Consider the following vector of length 13, representing people's weights in lbs

weights = c(96, 102, 116, 119, 131, 135, 142, 157, 165, 180, 185, 187, 225)

Sample weights

The sample function below is set to:

  • Sample from the vector weights
  • Take a sample of size 5
  • Sample without replacement (no repeated values)

Try running it several times and observe the results!

sample(x = weights, size = 5, replace = FALSE)

Changing it up

Now take a minute and change some of the constraints. A few things to try

  • How large a sample size can you take when sampling without replacement?
  • What changes when you set replace = TRUE instead?
sample(x = weights, size = 5, replace = FALSE)

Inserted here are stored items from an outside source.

O 0.288 4.566 -1.42
O 6.413 5.999 -1.358
O 0.233 7.658 -1.358
O 6.4 12.192 -1.36
O 6.369 9.088 -1.304
O 0.237 10.499 -1.306
Ga 8.313 6.058 -1.079
Ga 2.208 7.565 -1.121
Ga 2.241 10.63 -1.119
Ga 2.194 1.513 -1.018
Ga 2.188 4.557 -1.046
Ga 8.276 9.069 -1.001
O 4.058 4.575 -0.351
O 4.133 7.562 -0.378
O 10.205 9.104 -0.404
O 4.147 10.653 -0.394
O 4.068 13.653 -0.375
O -2.056 6.048 -0.346
O -2.03 9.114 -0.35
O 1.997 3.042 0.349
O 2.011 6.126 0.33
O 8.152 7.545 0.327
O -4.115 7.585 0.338
O 2.112 9.106 0.27
O 8.147 10.653 0.348
Co 0.064 9.175 0.443
O 2.015 12.094 0.356
Ga 4.255 9.117 0.752
Ga 3.895 6.073 1.005
Ga 3.887 12.157 1.015
Ga 3.918 15.15 0.976
Ga -2.262 7.557 1.075
Ga -2.302 10.692 1.096
O -0.314 4.557 1.354
O 5.786 6.119 1.426
O -0.368 7.598 1.394
O -0.423 10.699 1.427
O 5.776 12.099 1.417
O 5.938 9.105 1.463
Ga 0.649 6.105 1.639
Ga 6.911 7.553 1.703
Ga 6.903 10.66 1.71
Ga 0.64 12.154 1.661
Ga 2.079 9.106 2.123
O 3.457 4.634 2.215
O 3.456 7.746 2.201
O -2.649 9.119 2.185
O 3.461 10.472 2.207
O 3.55 13.657 2.195
O 1.188 12.149 3.422
O 1.055 9.113 3.534
O 1.248 15.198 3.464
Ga 4.068 7.593 3.995
Ga 4.058 10.645 4.009
Ga -2.117 12.174 3.957
O -1.085 13.679 4.229
O 5.045 9.119 4.259
Ga 0.77 10.685 4.632
Ga 0.828 13.664 4.589
O 2.693 10.63 5.269

A periodic cell (CoGa32O48, charge +4, atomic moments summing to 1 μB), relaxed in r2SCAN:
81
Lattice="7.5168 1.5199 -5.6385 -6.1282 7.5993 -0.0024 4.7396 7.5993 5.6432" pbc="T T T"
O 3.421 6.093 -5.26
Ga 5.363 3.071 -4.662
Ga 5.319 6.074 -4.558
O 7.268 3.059 -4.361
O 1.107 7.564 -4.299
Ga 8.167 4.618 -3.97
Ga 2.05 6.03 -3.991
Ga 2.024 9.106 -3.943
O 5.08 1.511 -3.56
O 5.024 4.516 -3.406
O 4.983 7.599 -3.417
O 2.721 2.865 -2.151
O 2.563 6.028 -2.224
O 8.624 7.646 -2.227
O 2.623 9.105 -2.219
O 2.54 12.166 -2.221
Ga -1.972 9.104 -2.089
Ga 5.483 7.546 -1.663
Ga 5.492 10.653 -1.694
Ga 5.46 4.459 -1.623
Ga -0.663 6.154 -1.624
O 0.318 4.565 -1.436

Sampling from a Data frame

If you wish to sample observations from one particular variable embedded inside a data frame, you'll need to use the dollar sign ($) notation to call the variable through the data frame.

prostate$age

An example

Here, we have used the sample function again, but to tell R where to find the variable age, we need to call it through the data frame its embedded within.

library(faraway)
sample(x = prostate$age, size = 10, replace = FALSE)

How to save a new object

Just a reminder: If you wanted to save a particular sample as an object to your global environment, you can assign it to a name! If we wanted to save it under the object name sample_x, we could do that with the = sign (or if you want to code like an R guru, you can use the assignment operator <- which would do the exact same thing in this case).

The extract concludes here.